Task goal.
Only the lines from the one containing "When LaAuO in" through the last line of the listing are to be given again, exactly as they appear.

»»

When Pd₃Pb₃Bi₄ in No. 71 (treated as non-magnetic) is calculated with r2SCAN+rVV10, the mass density is 11.16 g/cm^3, the cohesive energy is 3.45 eV per atom and the density of states at the Fermi level is 0.457 per eV per atom.

When the (1 0 0) surface of Y₃Zr₂Sn₂Sb in No. 63 is calculated with r²SCAN (remark: on the Y side of (100), next to Y and Zr), the CH₄ dissociation barrier starting from the gas-phase molecule at the r2SCAN level is 0.23 eV, the dissociation barrier of adsorbed CH₄ (r2SCAN) is 0.46 eV, the r2SCAN saddle-point energy for CH₄ dissociation is 0.23 eV and the adsorption energy ΔE_ads of CH₄ dissociated into neighboring fragments, calculated with r2SCAN is -0.90 eV.

We ran r²SCAN on ruthenium(IV) oxide in No. 136 and found that its incompressibility is 264 GPa. Measurements on it find a bulk modulus of 270 GPa (rutile, isothermal).

We ran r²SCAN on the (1 5 0) surface of Y₂AlN in No. 63 and found that its surface energy γ is 1.06 J m-2.

When LaAuO in No. 129 is calculated with r²SCAN, the volume per atom is 20.7 Å3/atom.

When the (010) surface of Rb2Co3Ga13 in Cmcm (no spin) is calculated with r2SCAN+rVV10, the surface energy γ is 0.36 J m-2.

When cubic perovskite CsCdF3 in Pm-3m is calculated with r2SCAN+rVV10, the modulus of rigidity is 30 GPa and the elastic modulus (E) is 78 GPa. Experimentally, CsCdF3 (Pm-3m) has a shear modulus of 28.5 GPa (single crystal).

When Ra₃SiO₅ in No. 140 is calculated with r²SCAN, the mass density is 8.01 g/cm^3, the formation energy ΔEcp relative to the most competing phases is -3 meV per atom and the cohesive energy is 5.61 eV per atom.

««

Response to this exercise.
When LaAuO in No. 129 is calculated with r²SCAN, the volume per atom is 20.7 Å3/atom.

When the (010) surface of Rb2Co3Ga13 in Cmcm (no spin) is calculated with r2SCAN+rVV10, the surface energy γ is 0.36 J m-2.

When cubic perovskite CsCdF3 in Pm-3m is calculated with r2SCAN+rVV10, the modulus of rigidity is 30 GPa and the elastic modulus (E) is 78 GPa. Experimentally, CsCdF3 (Pm-3m) has a shear modulus of 28.5 GPa (single crystal).

When Ra₃SiO₅ in No. 140 is calculated with r²SCAN, the mass density is 8.01 g/cm^3, the formation energy ΔEcp relative to the most competing phases is -3 meV per atom and the cohesive energy is 5.61 eV per atom.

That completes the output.